Fortunately, the Gaslight Anthem are a band that knows how to feed off that kind of energy and let it spur them forward, true to the ‘punk Springsteen’ angle of their sound and image. They leaned into the big singalong moments, stretched out the quiet breakdowns, and let the audience hold their breath before leaping back into the choruses. They played their best known singles, the title tracks from The ‘59 Sound and American Slang, back to back halfway through their set, but it didn’t feel like they’d given them up too early, since so many of their songs got just as big a reaction later on.

Frontman Brian Fallon seems to be coming into his own and finding a certain rockstar swagger, even letting a guitar tech take over on guitar for a couple songs so that he could focus on just singing, although he couldn’t resist awkwardly playing a little air guitar at one point. Fallon’s lyrics are stuffed full of allusions to 20th century Americana and quotes from his musical heroes, and at one point he even sang a few bars of Thin Lizzy’s “The Boys Are Back In Town” as an intro to a Gaslight song.

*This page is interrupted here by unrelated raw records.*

Calculations on CuO (P4_2/mmc, No. 131) with PBE yield a cell parameter a of 2.944 angstrom, a unit cell dimension c of 5.160 angstrom, a ρ_calc of 5.908 g cm⁻³, an average nearest-neighbour interatomic distance of 1.957 angstrom and a minimum nearest-neighbour distance of 1.957 angstrom. When CuO (tenorite, C2/c) is measured, the density is 6.509 g/cm³ (X-ray).
With r2SCAN+D3(BJ), we obtain for P substituting for S (next to 1 Mo and 2 W) in WMoS2Se2 (Cm) (1 in 12) a cell parameter a of 12.58 angstrom, a b-axis lattice constant of 3.247 angstrom, a unit cell dimension c of 5.624 angstrom, an average distance from the impurity site to the 3 nearest atoms of 2.419 angstrom and a change in average atomic volume of -0.916 %.
With PBEsol, we obtain for KIn3 (Fm-3m) a cell parameter a of 7.581 angstrom, a ρ_calc of 5.846 g cm⁻³, an average nearest-neighbour interatomic distance of 3.283 angstrom and a minimum nearest-neighbour distance of 3.283 angstrom.
Calculations on Al replacing Si (site 6 of 6) in TiSi6C7 (R3m, No. 160) (x_Al = 5.56%) with PBEsol yield a cell parameter a of 3.112 angstrom, a unit cell dimension c of 53.96 angstrom, an average distance from the impurity site to the 4 nearest atoms of 1.995 angstrom and a change in average atomic volume of 0.790 %.
Calculations on TaWN2 (Pmm2, No. 25) with r2SCAN yield a cell parameter a of 2.882 angstrom, a b-axis lattice constant of 2.909 angstrom and a unit cell dimension c of 5.021 angstrom.
Calculations on Ge2Si3 (Cm) with PBE yield a cell parameter a of 13.09 angstrom, a b-axis lattice constant of 3.955 angstrom and a unit cell dimension c of 9.661 angstrom.
With PBE, we obtain for ScGaAl2N4 (Cm, No. 8) a cell parameter a of 11.86 angstrom, a b-axis lattice constant of 3.244 angstrom, a unit cell dimension c of 5.619 angstrom, a ρ_calc of 3.919 g cm⁻³, an average nearest-neighbour interatomic distance of 1.934 angstrom and a conventional-cell β of 118.3 degrees.
Calculations on ZrScHg6 (P-6m2, No. 187) with r2SCAN yield a cell parameter a of 6.380 angstrom and a unit cell dimension c of 4.843 angstrom.
Calculations on a (110) slab of ScS (slab thickness of about 11 Å) with PBEsol yield a cell parameter a of 3.643 angstrom, a b-axis lattice constant of 5.153 angstrom, an average nearest-neighbour interatomic distance of 2.520 angstrom and a geometric thickness (center to center of the outermost atoms) of 9.312 angstrom.
Calculations on Ba2ZrTiO6 (P4mm, No. 99) with LDA yield a cell parameter a of 5.683 angstrom and a unit cell dimension c of 4.123 angstrom.
With LDA, we obtain for a (100) slab of TiIrO4 (~10 Å slab cut parallel to the {110} planes of the tetragonal parent structure) a cell parameter a of 3.037 angstrom, a b-axis lattice constant of 6.383 angstrom, an average nearest-neighbour interatomic distance of 1.905 angstrom and a geometric thickness (center to center of the outermost atoms) of 8.706 angstrom.
Calculations on Ga replacing In in elpasolite Cs2AgInCl6 (site fraction 1/4) with PBE yield a cell parameter a of 10.60 angstrom, an average distance from the impurity site to the 6 nearest atoms of 2.430 angstrom and a change in average atomic volume of -1.536 %.
Calculations on O replacing N (next to 4 Sc and 2 Y) in Y2Sc3N5 (Immm, No. 71) (site fraction 1/15) with r2SCAN yield a cell parameter a of 3.283 angstrom, a b-axis lattice constant of 4.693 angstrom, a unit cell dimension c of 16.50 angstrom, an average distance from the impurity site to the 6 nearest atoms of 2.367 angstrom and a change in average atomic volume of -0.424 %.
With r2SCAN, we obtain for Nb replacing Ti in TiMoN2 (P-6m2, No. 187) (x_Nb = 25%) a cell parameter a of 2.873 angstrom, a unit cell dimension c of 5.601 angstrom, an average distance from the impurity site to the 6 nearest atoms of 2.201 angstrom and a change in average atomic volume of 1.384 %.
With PBE, we obtain for hcp Al (P6_3/mmc, No. 194) a cell parameter a of 2.840 angstrom, a unit cell dimension c of 4.764 angstrom, a ρ_calc of 2.693 g cm⁻³, an average nearest-neighbour interatomic distance of 2.840 angstrom and a mean Al–neighbor distance (12 nearest neighbors) of 2.866 angstrom. Measurements on Al (Fm-3m) find a density of 2698 kg/m³ (293 K).
Calculations on Se replacing Sb in ordered In0.5Al0.5Sb (P-4m2, No. 115) (site fraction 1/16) with PBE yield a cell parameter a of 4.535 angstrom, a unit cell dimension c of 6.452 angstrom, an average distance from the impurity site to the 4 nearest atoms of 2.744 angstrom and a change in average atomic volume of 0.190 %.
Calculations on In replacing Hg in potarite (PdHg) (site fraction 1/16) with r2SCAN yield a cell parameter a of 3.053 angstrom, a unit cell dimension c of 3.789 angstrom, an average distance from the impurity site to the 12 nearest atoms of 2.908 angstrom and a change in average atomic volume of -0.049 %.
With r2SCAN, we obtain for Ir7Pt (Cmmm, No. 65) a cell parameter a of 5.460 angstrom, a b-axis lattice constant of 7.732 angstrom and a unit cell dimension c of 5.463 angstrom.
With PBE, we obtain for InGaAlAs3 (P3m1, No. 156) a cell parameter a of 4.162 angstrom and a unit cell dimension c of 10.22 angstrom.
Calculations on AgP2BiSe6 (R-3, No. 148) with PBE+D3(BJ) yield a cell parameter a of 6.638 angstrom, a unit cell dimension c of 38.91 angstrom, a ρ_calc of 5.721 g cm⁻³, an average nearest-neighbour interatomic distance of 2.336 angstrom and an average spacing between adjacent layers of 6.486 angstrom. When AgP2BiSe6 (R-3) is measured, a = 6.652, c = 39.615 Å (293 K, diffraction).
Calculations on SrZrO2 (R3m, No. 160) with r2SCAN yield a cell parameter a of 3.654 angstrom, a unit cell dimension c of 19.92 angstrom, a ρ_calc of 4.561 g cm⁻³, an average nearest-neighbour interatomic distance of 2.144 angstrom and a minimum nearest-neighbour distance of 2.007 angstrom.
With PBEsol, we obtain for CrB-type NiB a cell parameter a of 2.891 angstrom, a b-axis lattice constant of 7.305 angstrom, a unit cell dimension c of 2.970 angstrom, a ρ_calc of 7.361 g cm⁻³, an average nearest-neighbour interatomic distance of 1.935 angstrom and a minimum nearest-neighbour distance of 1.788 angstrom. Measurements on NiB (Cmcm) find a = 2.93 Å (oC8, on the paper's own axes) and a density of 7.13 g/cm³ (CrB type).
Calculations on Ga2Ta3 (P4/mbm) with PBEsol yield a cell parameter a of 6.829 angstrom, a unit cell dimension c of 3.474 angstrom, a ρ_calc of 13.98 g cm⁻³, an average nearest-neighbour interatomic distance of 2.547 angstrom and a minimum nearest-neighbour distance of 2.432 angstrom.
With r2SCAN, we obtain for In2AlP2Sb (P-3m1, No. 164) a cell parameter a of 3.820 angstrom and a unit cell dimension c of 10.20 angstrom.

Calculated properties

Within SevenNet-0 (machine-learned potential), Hf(Al)^0 (site 2 of 4) in Sc3HfAl8 (Cm) (vs. pure elements, 36 atoms/cell) is found to have a defect formation enthalpy ΔH_f of 0.85 eV.
Within r2SCAN meta-GGA, Ni(Co) (site 1 of 2) in MgCo3O6 (C2/m) (substitution level 1/9) is found to have a cell parameter a of 4.826 Å, a lattice parameter b of 8.339 Å, a unit-cell parameter c of 5.080 Å, an average of the 6 shortest interatomic distances from the doping site of 1.876 Å and a volume change per atom of 0.115 %.
Within HSE06 hybrid DFT, V(Hf)^0 in half-Heusler HfRhAs (vs. pure elements, 24 atoms/cell) (remark: doubtful: it includes the strain energy of another functional's geometry) is found to have a defect formation enthalpy ΔH_f of 5.51 eV.
Se(Te) (site 1 of 2) in La8PtAs3Te4 (R-3m) (substitution level 1/8) was studied in r2SCAN meta-GGA, where its density of states N(E) averaged over approximately E_F ± 0.4 eV equals 0.600 states/eV per atom.
Within r2SCAN meta-GGA, Ag4Cu3Al (P3m1) is found to have a density of states N(E) averaged over approximately E_F ± 0.4 eV of 0.271 states/eV per atom.
V(Sr)^0 in SrNi2Ge (P63/mmc) (simulation box of 32 atoms) was studied in vdW-DF-cx, where its density of states N(E) averaged over approximately E_F ± 0.4 eV equals 0.635 states/eV per atom.
The (100) surface of SrO2 (Cmcm) (10.3 Å film) was studied in HSE12, where its electron affinity χ equals 0.99 eV.
SrIrGe3 (I4mm) was studied in GGA-PBEsol, where its density of states N(E) averaged over approximately E_F ± 0.2 eV equals 0.340 states/eV per atom.
Rh(i)^0 in LaRhC2 (P41) (vs. pure elements, 32 atoms/cell) was studied in SCAN+rVV10 (remark: doubtful: it includes the strain energy of another functional's geometry), where its defect formation enthalpy ΔH_f equals 1.60 eV.
Ta(La)^0 in LaTa3O9 (Pnma) (vs. pure elements, 52 atoms/cell) was studied in r2SCAN meta-GGA, where its defect formation enthalpy ΔH_f equals 6.65 eV.
Within GGA-PBEsol, O substituting for N (next to 1 Cr, 1 Ti and 4 W) in TiWCr2N2 (P4mm) (1 in 8) is found to have a density of states N(E) averaged over approximately E_F ± 0.4 eV of 0.424 states/eV per atom.
Within SOGGA, Ta4Pt4Si3Ge (Cm) is found to have a ΔE_f of -0.57 eV/atom.
Pb substituting for Ga in Y4Cu2ZnGa (R-3m) (1 in 4) was studied in r2SCAN+SOC, where its density of states N(E) averaged over approximately E_F ± 0.4 eV equals 0.682 states/eV per atom.
Within BEEF-vdW, a (110) film of Ta5Nb4Pt (about 9 Å thick ({110} on the underlying cubic axes), with Hf for the outermost Nb) is found to have a WF of 4.64 eV.
Within rVV10, Cu(i)^0 in PbBrI (R-3m) (vs. pure elements, 24 atoms/cell) is found to have a defect formation enthalpy ΔH_f of 1.86 eV.
Within optB88-vdW, C substituting for N in HfMoN (P3m1) (1 in 9) is found to have a density of states N(E) averaged over approximately E_F ± 0.4 eV of 0.363 states/eV per atom.
The (110) surface of Au3Cu2Ge (P4/mmm) (8.8 Å film) was studied in GGA-PBEsol, where its E_surf equals 1.01 J/m².
Within r2SCAN meta-GGA, the (001) surface of ZrSnO4 (C2/c) (7.6 Å film) is found to have an E_surf of 1.26 J/m².
W5Mo7 (1 0 0) (C2/m) (6.7 Å thick layer) was studied in GGA-PBEsol (remark: doubtful), where its density of states N(E) averaged over approximately E_F ± 0.2 eV equals 0.829 states/eV per atom.
A neutral Nb vacancy in Ta6Nb (R-3) (35-atom cell) was studied in GGA-PBEsol, where its density of states N(E) averaged over approximately E_F ± 0.4 eV equals 1.291 states/eV per atom.
Within DFT-LDA, a sheet of TaSSe (remark: doubtful) is found to have a WF of 5.99 eV.
BaIn3Bi (1 0 0) (I4mm) (4.9 Å thick layer) was studied in HSE06 hybrid DFT, where its theoretical band gap equals 0.00 eV.
Within HSE06 hybrid DFT, UNiPt4 (F-43m) (remark: doubtful: it includes the strain energy of another functional's geometry) is found to have an energy of mixing ΔE_mix (reference states: UPt5 and UNi5, both in space group F-43m) of 118.5 meV/atom.
Ga5SnP2As2Sb2 (Cm) (well-separated dopants) was studied in r2SCAN meta-GGA, where its E(pair) − E(isolated defects) equals -0.157 eV.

Although they frequently spotlighted songs from American Slang and their 2007 debut Sink Or Swim, the band clearly knew that The ‘59 Sound was the album that gained them most of their fans, and played nearly every song off it over the course of the evening. And when they returned for an encore, they ended it with the same 1-2 punch as that album, “Here’s Looking At You, Kid” and “The Backseat.” The Gaslight Anthem are kind of a one-dimensional band; all their songs mine the same kind of nostalgic imagery, and the closing pair of songs demonstrated their two dominant musical modes: midtempo and wistful, or driving and anthemic. That schtick might get old at some point and the shows might get less thrilling than the one that night, but it seems like the fanbase they’re building right now will be ready to go sing and clap along with them for years and years.